#### INSTRUCTIONS:
1. For each statement, decide whether it agrees with the text on the Healthy Food Retail Act veto, answering yes or no and quoting the words that settle it: (a) About one in seven Louisianans live in a food desert. (b) Edmond Jordan authored the bill on the Senate side. (c) According to both lawmakers, the bill had support from both parties in the House and Senate.
2. According to the text on the Healthy Food Retail Act veto, until what month and year did Landry say the federal government funded the program?

#### TEXT BLOCK:
The USDA defines a "food desert" as a population that is not located within 10 miles of a large food retailer.

BATON ROUGE, La. — On Friday, Governor Jeff Landry vetoed legislation aimed at providing healthy food to areas where it's hard to come by. 

The Healthy Food Retail Act is nothing new, but the legislature wanted to permanently fund it. The act subsidizes retailers who want to sell healthy food in so-called "food deserts." 

The USDA defines a "food desert" as a population that is not located within 10 miles of a large food retailer. Roughly one in seven Louisianans live in a food desert, according to the Louisiana Food Bank Association. 

In a letter, Landry said the program was funded by the federal government until September of 2023. The governor said he vetoed it because there was no longer any money to make it happen. 

"Retaining the current law still allows the Louisiana Department of Agriculture and Forestry to provide funding for this program should funding become available," the letter said, "For these reasons, the bill will not become law." 

Senator Royce Duplessis (D - New Orleans) authored the bill on the Senate side, and Representative Edmond Jordan (D - Baton Rouge) carried it on the House side. 

The lawmakers are concerned the funding will never come as the governor suggested. 

“So, the veto is both very surprising and very troubling," Duplessis said, "It was a missed opportunity to expand on a program that never got the funding that it should’ve gotten to begin with, and as long as we leave it permissive in the law, we don’t believe that it’s going to get that funding.”

Both lawmakers said it passed in the House and Senate with bipartisan support. 

"I was kind of taken aback because, in all my communications with the Commissioner of Agriculture, they were committed to putting funds forward to make this program work," Jordan said. 

The lawmakers said they will both consider bringing the bill again during next year's legislative session. However, in odd years they are limited as to how many bills they can bring. 

This comes after Landry voiced his opposition to accepting federal funding for the summer EBT program. Earlier this month, the state legislature stepped in and passed a bill that would fund the program, which begins June 4.

Duplessis called it a "concerning pattern."

#### DATA SEGMENT:
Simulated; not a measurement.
{"formula": "KCrOsO6", "space_group": "P312", "property": "magnetic ground state among collinear orders", "method": {"name": "r²SCAN", "program": "dft", "known_error": "On insulators without a U in our tests, it told rightly whether a magnet has a net moment or is an antiferromagnet in 124 of 135, missed measured ordered moments by 0.4 μB on average, and gave an order to 9 of 22 that really have none. Its competing phases and elements may have used any of our builds. Put on one zero, their energies agreed within 0.13 meV per atom in nine of ten, but about one magnetic run in fifty ended in another state."}, "notes": ["The moments are spins alone, and a site's is that within a sphere whose radius is about 0.4 of its atom's shortest bond.", "The values with spin–orbit coupling rest on a further run, with no atom moved and the spins started along c. All the others leave it out."], "caution": "Some of these results are doubtful; see the notes after them.", "values": {"magnetic_order": "antiferromagnetic", "kind_of_order_is_decided_in_this_method": false, "net_moment_μB_per_formula_unit": 0.0, "site_moments_μB": {"Cr": [1.98, -1.98], "Os": [0.07, -0.07], "O": [0.13, -0.13, 0.09, -0.09, 0.04, -0.04]}, "with_spin_orbit": {"sizes_of_spin_moments_μB": {"Cr": 1.97}}, "without_it_on_the_same_k_points": {"sizes_of_spin_moments_μB": {"Cr": 1.98}}, "list_of_orders": [{"order": "the ground state's order (spins opposed in 2/3 of the Cr–Cr pairs at 5.10 Å and all at 5.86 Å)", "energy_meV_per_magnetic_atom": -57}, {"order": "spins opposed in 2/3 of the Cr–Cr pairs at 5.10 Å and none at 5.86 Å", "energy_meV_per_magnetic_atom": -57}, {"order": "parallel spins (0.4 μB on Os)", "energy_meV_per_magnetic_atom": 0}, {"order": "spins opposed in none of the Cr–Cr pairs at 5.10 Å and all at 5.86 Å (0.3 μB on Os)", "energy_meV_per_magnetic_atom": 0.5}]}, "structure": {"cell": {"a": 5.107, "c": 5.852}, "sites": [["K", "1a", 0, 0, 0], ["Cr", "1d", "1/3", "2/3", 0.5], ["Os", "1f", "2/3", "1/3", 0.5], ["O", "6l", 0.3933, 0.0083, 0.6778]], "relaxed_in": "r²SCAN", "starting_structure": "a calculated one from the Alexandria database"}, "ground_state": {"method": "r²SCAN", "program": "dft", "energy_above_hull_meV_per_atom": 99}, "notes_on_the_results": {"notes": ["By their coarse meshes of k-points, the list's energies can be several meV off.", "The magnetic order is undecided, since the states that were compared may fill their orbitals differently. The values are for the one that ends lowest. Spins are opposed in 2/3 of the Cr–Cr pairs at 5.11 Å and in all at 5.85 Å. The spins form alternating (101) layers, 3.5 Å apart.", "This is the lowest state found from 14 collinear starts. The list's distances and energies, per Cr, are from rougher runs with fewer k-points, on the structure relaxed from parallel spins. With the two compared states relaxed and with the full k-points, this state lies 61 meV per Cr below parallel spins. The list leaves out the state without moments, which lies at +1071. In the list, the states at 0 and +0.5 are metals.", "This order drops a symmetry axis through the Cr and Os ions, whose partly filled d level can then take a filling of its orbitals that parallel spins may have missed. So its difference from parallel spins may not be a coupling of the spins, and the order is in doubt.", "In its magnetic order, a distortion strains the crystal by up to 0.3% and shifts atoms by up to 0.01 Å, which is averaged out in the structure that is given.", "Without a U, the gap in r²SCAN of a compound with moments on an open d shell can be several times too narrow."]}}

#### SOLUTIONS TO EACH TASK:
1.
(a) Yes: "Roughly one in seven Louisianans live in a food desert"
(b) No: "Senator Royce Duplessis (D - New Orleans) authored the bill on the Senate side"
(c) Yes: "it passed in the House and Senate with bipartisan support"

2. September of 2023